Key facts
- Australia's annual inflation rate decreased to 4% in the year to May, primarily due to a nearly 12% drop in fuel prices.
- The Reserve Bank of Australia's preferred measure of underlying inflation, the trimmed mean, increased to 3.6% in the year to May.
- Home building costs saw a 0.9% increase in May, pushing the annual rate to 5.6%.
- Food and drink inflation accelerated to 3.3% year-on-year.
- Economists hold differing views on whether the Reserve Bank of Australia will implement further interest rate hikes.
Australia's annual inflation rate unexpectedly fell to 4% in the year to May, primarily driven by a significant drop in petrol prices. However, underlying inflationary pressures remain a concern, with the Reserve Bank of Australia's preferred trimmed mean measure of inflation climbing to 3.6%.
The Australian Bureau of Statistics reported that while headline inflation eased from 4.2% in April, the decrease was largely due to a nearly 12% fall in fuel costs during May. This masked a further lift in underlying price pressures, with home building costs rising 0.9% in May and food and drink inflation accelerating.

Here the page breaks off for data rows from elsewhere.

DFT results

Al2BAs3 (space group P3m1, #156), ε_[0001] = +0.5%, uniaxial; DFT-PBEsol (remark: without LO-TO splitting); maximum zone-center phonon frequency (no LO-TO splitting) 624 cm^-1
GaLaSi (space group I41md, #109); DFT-PBEsol (remark: without LO-TO splitting); maximum zone-center phonon frequency (no LO-TO splitting) 358 cm^-1
fluorite-type lutetium dihydride; PET-OMat-S (machine-learned potential) (remark: without LO-TO splitting); maximum zone-center phonon frequency (no LO-TO splitting) 1185 cm^-1 [experiment: highest zone-centre phonon 1200 cm⁻¹ (powder, Raman spectroscopy)]
PdRbO6Br (space group P312, #149); DFT (r2SCAN); cell volume per atom 15.4 Å^3/atom
Pb4CdSe5 (space group R-3m); optB88-vdW (remark: doubtful: it includes the strain energy of another functional's geometry); formation enthalpy -0.56 eV per atom
BiCd2YO6 (space group R3, #146); HISS; Debye temperature from elastic wave velocities 417.1 K
ScCu3 (space group P63/mmc); hybrid DFT (HSE06); formation enthalpy -0.15 eV per atom
TaBa2RbO5 (space group Immm, #71), +1.6% equibiaxial strain in (010); DFT (r2SCAN); calculated smallest direct gap 3.639 eV
Ge2STe (space group Cm), +1% biaxial strain in the (100) plane; SCAN; calculated band gap E_g 0.47 eV
WSTe (space group P-3m1); DFT (LDA); mean density of states in a window of roughly ±0.2 eV centred on E_F 0.326 states/eV per atom
Ba2CaWO6 (barium calcium tungstate) (space group C2/m, #12); hybrid DFT (HSE06); calculated smallest direct gap 4.360 eV [experiment: Ba2CaWO6 (I4/m): band gap 3.6 eV (powder, diffuse reflectance)]
KRb3Fr2H6 (space group Cm, #8); PET-MAD-S 1.6 (machine-learned potential); modulus of rigidity (Hill average) 9.34 GPa; VRH Young's modulus 22.75 GPa; ω_max(Γ) of the simulation cell 713.5 cm^-1; E_mix (ref. FrK2H3 and FrRb2H3, both P-3m1) 1.246 meV/atom; Hill-averaged Poisson ratio 0.218; polycrystalline longitudinal sound velocity 2.685 km/s
NaGeSb (space group R3m, #160); vdW-DF (remark: without LO-TO splitting); maximum zone-center phonon frequency (no LO-TO splitting) 205 cm^-1
Cu2ZrLaSb2 (space group P-3m1, #164); AM05 (remark: doubtful: the average over energy may be far from the value at the Fermi level itself, and can even change the other way); mean density of states in a window of roughly ±0.2 eV centred on E_F 0.437 states/eV per atom
CoScSi (space group P4/nmm, #129); WC; mean density of states in a window of roughly ±0.2 eV centred on E_F 0.664 states/eV per atom
AlGa2NP2 (space group I-4m2, #119), ε_[001] = -1.5%, uniaxial; hybrid DFT (HSE06); calculated smallest direct gap 1.655 eV
AgPt4MgSb (space group P4/mmm, #123); DFT-PBEsol; formation enthalpy -0.39 eV per atom
delafossite CuLaO2 (space group R-3m, #166); optPBE-vdW; cell volume per atom 18.5 Å^3/atom [experiment: volume 18.10 Å³/atom (diffraction)]
MoTi3Ge2 (space group P-3m1, #164); PET-OMat-S (machine-learned potential); bulk elastic modulus 154 GPa
CdCaOTe (space group P63mc, #186); hybrid DFT (HSE06); cell volume per atom 23.9 Å^3/atom
TeSe2 (space group C2, #5), ε_[010] = -1.6%, uniaxial; r2SCAN+D3(BJ); cell volume per atom 28.8 Å^3/atom
AlAu2In (space group P4/mmm, #123); DFT-PBEsol; mean density of states in a window of roughly ±0.2 eV centred on E_F 0.355 states/eV per atom; mean Fermi velocity ⟨v_F⟩ 10.87 10⁵ m/s; free-carrier plasma energy averaged over all directions 8.982 eV; basal-plane Drude plasma energy ħω_p 8.630 eV; Drude ħω_p (c-axis component) 9.647 eV; direction-averaged ρλ 7.771 10⁻¹⁶ Ω m²
Sn2Be2PAs3 (space group C2, #5); DFT-PBEsol; cell volume per atom 21.3 Å^3/atom
GaRhTiMg (space group F-43m, #216); DFT (r2SCAN); calculated smallest direct gap 1.460 eV
Ag4S3O3 (space group P1, #1), +2% equibiaxial strain in (100); r2SCANh (remark: doubtful); calculated smallest direct gap 0.799 eV
SrCaRh3Mg (space group R3m); DFT (r2SCAN); cell volume per atom 19.3 Å^3/atom
SrZrO2Te (space group P4mm); DFT-PBEsol; CBM effective mass 0.39 m_e
Bi2RbNaSe4 (space group C2, #5); DFT (r2SCAN); volumetric mass density 5.308 g/cm³; average nearest-neighbor distance 2.833 Å; unit cell dimension a 8.976 Å; b lattice parameter 9.336 Å; lattice parameter c 7.457 Å; angle between the a and c axes of the conventional cell 122.5 deg
Cu2PtNiSr4P4 (space group Imm2, #44), +2% equibiaxial strain in (001); DFT-PBEsol; strain-induced change in total energy 7.468 meV/atom; mean in-plane normal stress in the tension-positive convention 2.950 GPa
InCu4Mn (space group F-43m, #216); GAM; mean density of states in a window of roughly ±0.2 eV centred on E_F 0.411 states/eV per atom; spin polarization ratio near the Fermi energy 9.21 %; largest atomic spin magnetic moment 4.160 μ_B [experiment: InCu4Mn (P63mc): ordered moment 4.5 μB (for Mn, at 22 K, by neutron diffraction)]
Bi2Al2Ca (space group R-3m, #166); DFT (LDA); cell volume per atom 28.9 Å^3/atom
InCr2B2 (space group Cmmm, #65), ε_[010] = +1.5%, uniaxial; r2SCAN+rVV10; mean density of states in a window of roughly ±0.2 eV centred on E_F 0.705 states/eV per atom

Treasurer Jim Chalmers acknowledged the positive headline figure but cautioned against complacency, stating that inflationary pressures persist in the economy. The mixed signals from the consumer price report have left interest rate predictions largely unchanged, with financial markets assigning a 32% chance of a Reserve Bank of Australia rate hike on August 11 and a 56% chance by the end of the year.
Economists offer differing perspectives on the RBA's next move. Sally Auld of NAB suggested that the lower inflation print and signs of economic slowing might lead to a less hawkish tone from the central bank, predicting the next move would be a rate cut. Conversely, Shane Oliver of AMP believes that the hotter-than-expected underlying inflation reinforces his expectation of a fourth rate hike in August, citing the RBA's concern about preventing a high inflation psychology.